Justice Coleman in his dissent refers six times to the Court’s decision as a “plurality.” Is it,though? Four justices joined in it. Justice Lamar concurs “in part.” Which part? Evidently no one knows, except presumably Justice Lamar.
With five votes, the decision (or parts thereof) would have precedential effect. With four votes, it does not. The question of which part Justice Lamar agreed with is therefore of more than academic (or bloggish) interest.

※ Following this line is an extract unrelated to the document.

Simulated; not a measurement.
{"formula": "MgAg4Bi", "space_group": "F-43m", "property": "relaxed structure and formation energy", "method": {"name": "r²SCAN", "program": "our DFT code", "known_error": "On alloys and other crystals with few anions or none in our tests, it missed measured formation enthalpies by 0.05 eV per atom and volumes by 1.5% on average. Its competing phases and elements may have used any of our builds. Put on one zero, their energies agreed within 0.13 meV per atom in nine of ten, but about one magnetic run in fifty ended in another state."}, "notes": ["A learned potential took the relaxation's first steps, and DFT finished it. No distortion of lower symmetry was looked for, except any that an order of spins or orbitals brings, so the crystal may be unstable against one.", "The values with spin–orbit coupling rest on a further run, with no atom moved. All the others leave it out. In our tests on six compounds, our DFT code and VASP differed by 0.01 eV per atom on average in the coupling's effect on the formation energy.", "The hull is built from a list of measured and predicted phases of these elements, in the same method. Most of those were relaxed by a learned potential and then loosely by DFT, which in a few left the potential's cell as it was.", "In our tests the cohesive energies of 22 transition metals missed by 0.4 eV per atom on average, and a compound carries its elements' errors in proportion.", "Without spin–orbit coupling, which lowers free atoms of Tl, Pb, Bi and Po, the cohesive energy is too high.", "The states at the Fermi level are averaged over about 0.1 eV.", "The formation energy is relative to hcp Mg, fcc Ag and rhombohedral Bi.", "Our list of phases has no other structure of this formula, so none was compared."], "values": {"formation_energy_eV_per_atom": -0.006, "energy_above_hull_meV_per_atom": 85, "cohesive_energy_eV_per_atom": 2.58, "band_gap_eV": 0.0, "states_at_fermi_level_per_eV_per_atom": 0.4, "unenhanced_sommerfeld_coefficient_mJ_per_K2_per_mol_of_atoms": 0.94, "density_g_per_cm3": 9.0, "volume_Å3_per_atom": 20.44, "magnetic_order": "none", "formation_energy_with_spin_orbit_eV_per_atom": 0.007, "band_gap_with_spin_orbit_eV": 0.0, "states_at_fermi_level_with_spin_orbit_per_eV_per_atom": 0.41, "dimensions_of_bonding": 3, "is_polar": false, "nearest_neighbours_Å": {"Ag–Ag": 2.77, "Ag–Bi": 3.27, "Mg–Ag": 3.27}, "neighbours": {"Mg": "12 Ag at 3.27 Å and 4 Bi at 3.41 Å", "Ag": "6 Ag (3 at 2.77 and 3 at 2.80 Å), 3 Mg at 3.27 Å and 3 Bi at 3.27 Å [icosahedron]", "Bi": "12 Ag at 3.27 Å and 4 Mg at 3.41 Å"}, "lowest_mixture_of_other_formulas": [{"formula": "Ag", "share_of_atoms": 0.667}, {"formula": "Mg3Bi2", "space_group": "Ia-3", "share_of_atoms": 0.278, "formation_energy_eV_per_atom": -0.324, "structure_is_from": "the Materials Project"}, {"formula": "Bi", "share_of_atoms": 0.056}], "energy_above_that_mixture_meV_per_atom": 85}, "structure": {"cell": {"a": 7.886}, "sites": [["Mg", "4a", 0, 0, 0], ["Ag", "16e", 0.6257, 0.6257, 0.6257], ["Bi", "4c", 0.25, 0.25, 0.25]], "relaxed_in": "r²SCAN", "before_relaxation": {"source": "a calculated one from the Alexandria database", "space_group": "F-43m", "cell": {"a": 7.955}, "sites": [["Mg", "4a", 0, 0, 0], ["Ag", "16e", 0.6258, 0.6258, 0.6258], ["Bi", "4c", 0.25, 0.25, 0.25]]}}, "notes_on_the_results": {"notes": ["No lower state came from starting with parallel spins."]}, "run_times": {"relaxation_and_ground_state": ["The learned potential PET-MAD, first guess at the structure, which DFT may not use (6 atoms): 13 s on 4 vCPUs (AMD EPYC).", "Our DFT code, r²SCAN single point, 5 runs (6 atoms): from 7 s (4×4×4 k-mesh, spin-polarised) to 10 s (7×7×7 k-mesh, spin-polarised, light settings) on 4 vCPUs (Intel Xeon), summing to 43 s.", "Our DFT code, r²SCAN relaxation (6 atoms, 7×7×7 k-mesh, 4 steps): 9 s on 4 vCPUs (Intel Xeon).", "Our DFT code, r²SCAN single point with band energies (6 atoms, 7×7×7 k-mesh, bands at 72 k-points): 15 s on 4 vCPUs (Intel Xeon).", "Our DFT code, r²SCAN single point with density of states (6 atoms, 6×6×6 k-mesh, 12×12×12 k-mesh for the density of states): 13 s on 4 vCPUs (Intel Xeon).", "Our DFT code, r²SCAN+SOC single point with density of states (6 atoms, 6×6×6 k-mesh, 12×12×12 k-mesh for the density of states): 14 s on 16 vCPUs (Intel Xeon).", "Together these used 9.9 vCPU-minutes."]}}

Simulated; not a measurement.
{"formula": "PdSe2", "space_group": "C2/c", "property": "lattice thermal conductivity", "of": {"temperature_K": 300}, "method": {"name": "the phonons' Boltzmann equation with three-phonon, four-phonon and isotope scattering, and wave-like tunnelling between branches, on forces from r²SCAN", "program": "The DFT code, phono3py 4.13 and FourPhonon 1.3, with our own scripts for the force constants", "known_error": "In our test of r²SCAN near 300 K on 44 crystals that are bonded in three dimensions, it lay typically 13% above single crystals' measured values and 50% above polycrystals', and one in ten was off by a factor of 2."}, "notes": ["The conductivity is a mean over directions, for the perfect lattice as it is at 0 K, whether or not that survives to this temperature.", "The force constants were fitted to the forces in 244 randomly displaced supercells, without the long-range forces of Born charges, for which the crystal's gap in r²SCAN is too narrow.", "The strongest bonds set the cubic forces' share, which says little of a loosely held atom.", "The carriers' medians are weighted by the heat that each mode carries, and that of the free path needn't be the product of the other two. These medians follow whichever modes still carry the heat, so more scattering can raise them.", "The carriers' speed along a direction is only its part that way, and the figures that name no direction are of the mean.", "Branches are counted from the lowest at each wavevector.", "The phonons' mesh has 2,142 wavevectors, and a listed mode's share of the heat is that of all its equivalent wavevectors together. The modes nearest Γ also stand for the longer waves that the mesh misses, so their shares, and those of the lowest frequencies, depend on the mesh.", "Tunnelling between branches is in the conductivity, and is left out of the shares of the heat and of the medians. Tunnelling isn't calculated again for any figure in grains, with one isotope or without four-phonon scattering.", "The grains' walls are taken to scatter every phonon.", "Wavevectors q are in the reciprocal axes of the conventional cell."], "caution": "The crystal's structure or ground state is in some doubt; see the notes after the results.", "structure": {"cell": {"a": 10.95, "b": 4.184, "c": 6.712, "beta": 124.91}, "sites": [["Pd", "4c", 0.25, 0.25, 0], ["Se", "8f", 0.109, 0.1623, 0.556]], "relaxed_in": "r²SCAN", "starting_structure": "a calculated one from the Open Quantum Materials Database"}, "values": {"conductivity_W_per_m_K": 8.3, "conductivity_by_axis_W_per_m_K": {"a": 8.5, "b": 4.9, "c": 11}, "principal_conductivities_W_per_m_K": [4.9, 8.4, 12], "isotopically_pure_conductivity_W_per_m_K": 8.6, "conductivity_in_100_nm_grains_W_per_m_K": 5.3, "lattice_thermal_diffusivity_mm2_per_s": 4.4, "isochoric_heat_capacity_MJ_per_m3_K": 1.87, "heat_carriers": {"median_free_path_nm": 48, "median_speed_km_per_s": 1.9, "median_lifetime_ps": 24, "percent_of_heat_capacity_that_carries_half_the_heat": 2.8}, "heat_carriers_along_the_best_direction": {"median_speed_km_per_s": 1.5, "median_lifetime_ps": 24, "percent_of_heat_capacity_that_carries_half_the_heat": 2.0}, "heat_carriers_along_the_worst_direction": {"median_speed_km_per_s": 1.2, "median_lifetime_ps": 23, "percent_of_heat_capacity_that_carries_half_the_heat": 1.7}, "frequency_below_which_heat_is_carried_cm-1": {"50%": 53, "90%": 106}, "percent_of_heat_by_frequency_cm-1": {"0 to 20": 7, "20 to 40": 23, "40 to 60": 31, "60 to 80": 19, "80 to 100": 8, "100 to 120": 5, "120 to 140": 3, "over 140": 4}, "percent_of_heat_by_branch": {"1": 25, "2": 28, "3": 27, "4": 6, "5": 3, "6": 2, "7 to 18": 9}, "modes_that_carry_the_most_heat": [{"branch": 3, "at": "q = (1/7, 0, 0)", "equivalent_wavevectors": 2, "frequency_cm-1": 21, "speed_km_per_s": 3.9, "lifetime_ps": 210, "percent_of_heat": 2.2}, {"branch": 3, "at": "q = (1/7, 0, −1/9)", "equivalent_wavevectors": 2, "frequency_cm-1": 23, "speed_km_per_s": 4.0, "lifetime_ps": 110, "percent_of_heat": 1.3}, {"branch": 3, "at": "q = (0, 1/17, 1/9)", "equivalent_wavevectors": 4, "frequency_cm-1": 34, "speed_km_per_s": 4.3, "lifetime_ps": 43, "percent_of_heat": 0.9}, {"branch": 3, "at": "q = (1/7, 1/17, 0)", "equivalent_wavevectors": 4, "frequency_cm-1": 27, "speed_km_per_s": 3.7, "lifetime_ps": 49, "percent_of_heat": 0.8}, {"branch": 3, "at": "q = (1/7, 1/17, −1/9)", "equivalent_wavevectors": 4, "frequency_cm-1": 27, "speed_km_per_s": 3.6, "lifetime_ps": 45, "percent_of_heat": 0.7}, {"branch": 1, "at": "q = (1/7, 1/17, −1/9)", "equivalent_wavevectors": 4, "frequency_cm-1": 13, "speed_km_per_s": 1.8, "lifetime_ps": 160, "percent_of_heat": 0.6}, {"branch": 3, "at": "q = (0, 0, 1/9)", "equivalent_wavevectors": 2, "frequency_cm-1": 32, "speed_km_per_s": 4.6, "lifetime_ps": 42, "percent_of_heat": 0.6}, {"branch": 3, "at": "q = (1/7, 1/17, 1/9)", "equivalent_wavevectors": 4, "frequency_cm-1": 48, "speed_km_per_s": 3.9, "lifetime_ps": 41, "percent_of_heat": 0.6}], "heat_capacity_weighted_anharmonic_linewidth_percent_of_frequency": 0.63, "cubic_forces_at_classical_thermal_displacements_percent_of_harmonic": 17, "four_phonon_percent_of_heat_carrying_phonons_scattering": 8, "tunnelling_percent_of_conductivity": 1}, "measured": ["Measured on PdSe2 (Pbca): thermal conductivity 9.4 W/(m K) (nanostructure, 9.6 nm, in the basal plane, 295 K, suspended thermal bridge).", "Measured on PdSe2 (Pbca): thermal conductivity 25.35 W/(m K) (nanostructure, 7.2 nm, in the basal plane, 295 K, micro-Raman thermometry)."], "ground_state": {"method": "r²SCAN", "program": "dft", "energy_above_hull_meV_per_atom": 0, "magnetic_order": "none"}, "notes_on_the_results": {"notes": ["The direction of the lowest principal value lies along b.", "The conductivity would be 9% higher without four-phonon scattering, and unchanged in the relaxation-time approximation.", "Our own correction for the longest sound waves, which phono3py's mesh samples poorly, gives 6% of the conductivity.", "A separate calculation of its harmonic spectrum, by frozen waves, found no imaginary mode at its own wavevectors.", "The remaining notes are on the crystal's structure and ground state.", "In r²SCAN, a gap as narrow as this crystal's is often half the real one, or less."]}, "run_times": {"this_property": ["Drawing of randomly displaced supercells: 1 s on 4 vCPUs (AMD EPYC).", "r²SCAN single point, 238 runs: from 14 s (18 atoms, 48 k-points) to 71 s (30 atoms, 72 k-points) on 16 vCPUs (AMD EPYC), summing to 2.0 h.", "r²SCAN single point, 10 runs (18 atoms, 36 k-points): 36 to 45 s each on 4 vCPUs (AMD EPYC), summing to 6.7 min.", "phono3py and FourPhonon, phonon Boltzmann transport with three-phonon scattering and randomly sampled four-phonon processes, after a fit of force constants to given forces (6 atoms, 2,142 three-phonon q-points): 8.7 min on 16 vCPUs (AMD EPYC).", "Together these used 35 vCPU-hours."]}}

Why does the Court keep doing this? The opinion could easily be drafted in such a way that Justice Lamar could indicate she joins in (say) parts I, II, and IV. The U.S. Supreme Court manages to do this, as in 44 Liquormart:
JUSTICE STEVENS announced the judgment of the Court and delivered the opinion of the Court with respect to Parts I, II, VII, and VIII, an opinion with respect to Parts III and V, in which JUSTICE KENNEDY, JUSTICE SOUTER, and JUSTICE GINSBURG join, an opinion with respect to Part VI, in which JUSTICE KENNEDY, JUSTICE THOMAS, and JUSTICE GINSBURG join, and an opinion with respect to Part IV, in which JUSTICE KENNEDY and JUSTICE GINSBURG join.
Failing that, Justice Lamar (for example) could write that she agrees with the plurality except as to _______. TBA does not understand what public good is being served by the present system, which could even lend itself to one justice’s deliberately “concurring in part & in result” to make the decision non-precedential, like the bad old unpublished decisions that aren’t supposed to be issued any more. That is not how the common law is supposed to work.